On the other hand, "G" should be "safe enough" for a network-connected
workstation in a reasonably secure (attacker has no physical access)
environment.
>> I get the impression that the RISC-V project envisions dedicated
>> cryptographic accelerators and may not understand the mistrust of
>> such "black boxes" in the security community.
>
> Beyond the mistrust, there’s simply the problem that not everyone will
> port their code to the accelerator.
And the problem that different implementations will almost certainly
have different accelerators, which makes porting even less likely.

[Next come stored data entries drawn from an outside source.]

# Estimates from a network trained on simulations

[ML-r²SCAN] HfSn on CdS(0001): specific interfacial energy = -0.6 J/m2
[ML-r²SCAN] NiGa on CdZnTe2(001): specific interfacial energy = 0.9 J/m2
[ML-r²SCAN] Hf5Si3/Si(001) Schottky contact, with interfacial Ba: specific interfacial energy = 0.9 J/m2
[ML-r²SCAN] ZrBi on CdTe(001): specific interfacial energy = 0.2 J/m2
[ML-r²SCAN] EuSi2/InAlP2(001) Schottky contact: specific interfacial energy = -0.3 J/m2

Patents expire, but "infeasible to implement on any other architecture"
could be forever. :)
> For product scanning (schoolbook by columns instead of by rows), the
> inner loop is (x*y) + {hi,lo} -> {hi,lo}, which in ARM parlance would
> be UMLAL. Product scanning is less regular than operand scanning, but
> requires fewer memory writes if your regfile isn’t big enough.

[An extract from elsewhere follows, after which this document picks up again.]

Machine-learning estimates.

CdAg2SiSe3S in Cm was studied in ML-r²SCAN+rVV10 and r²SCAN, where its maximum k_t² equals 1.43 %. Within ML-r²SCAN + SOC, Ge2Hf7O16 in R-3 is found to have a linear-in-k valence-band spin-splitting parameter of 0.0000 eV Å. Within ML-DFT (r2SCAN), Cr8InZn3S16 in R3m (at 300 K) is found to have an upper cut-off frequency enclosing 90% of the integrated spectral thermal conductivity κ(ω) of 137 1/cm. BiAuTe in P3m1 was studied in ML-r²SCAN+rVV10, where its perceptual lightness L* equals 93.2. IrErGe in Pnma was studied in ML-DFT (r2SCAN), where its absorptance averaged over the solar spectrum in the opaque limit equals 52.8 %. CsRbTe5 in Cm was studied in ML-r²SCAN+rVV10, where its density equals 5.07 g cm⁻³. Within ML-DFT (r2SCAN), ZnAu6Ag2 in P42/mnm is found to have an interband contribution to ε2 at 2 eV of 2.75. a LaNi2 (111)/CaCd2Sb2 (0001) stack was studied in ML-r²SCAN+rVV10, where its shortest interatomic distance across the interface equals 2.58 Å.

> Unfortunately, UMLAL can carry, which adds more complexity. However,
> it is a good match for an extension that adds eg a dedicated 3-word
> accumulator register, where the 3rd word absorbs the carries. It is
> also a good match for reduced-radix operations, where internally the
> numbers are represented in eg base 2^28 instead of 2^32, and the upper
> bits are 0 to allow some number of carries to accumulate before
> dealing with them.
Product-scanned multiply only needs multiply-and-accumulate, which is
common in DSPs, with a wide accumulator. So a RISC-V DSP extension
could support this.
>> Previous discussion on this thread about add-with-carry mentioned
>> that WIDE-ADD could be done using an internal carry flag and a form
>> of macro-op fusion, but that worked because the intermediate carry
>> was overwritten with the final result. I think the problem with
>> UMAAL is that it requires four read and two write ports on the
>> register file, which ARM implementations are likely to have for some
>> of the other complex ARM opcodes, but RISC-V tries very hard to
>> minimize the required number of register file ports and so far has
>> kept them to "2 read/1 write", at which the project seems to be
>> intent on holding the line.
>
> This is certainly a problem.
>
> In most practical UMAAL loops, the hi will be forwarded to one of the
> next accumulators, and one of the x,y (let’s say x) will be repeated
> many times. This allows a 2->1 pattern in the inner loop in the
> common case. But it’s not clear how to implement it with macro-op
> fusion since it’s 8 instructions. Perhaps there is a shorter sequence
> of 2->1 instructions (which might not yet be RISC-V instructions), and
> we could spec those and then use fusion.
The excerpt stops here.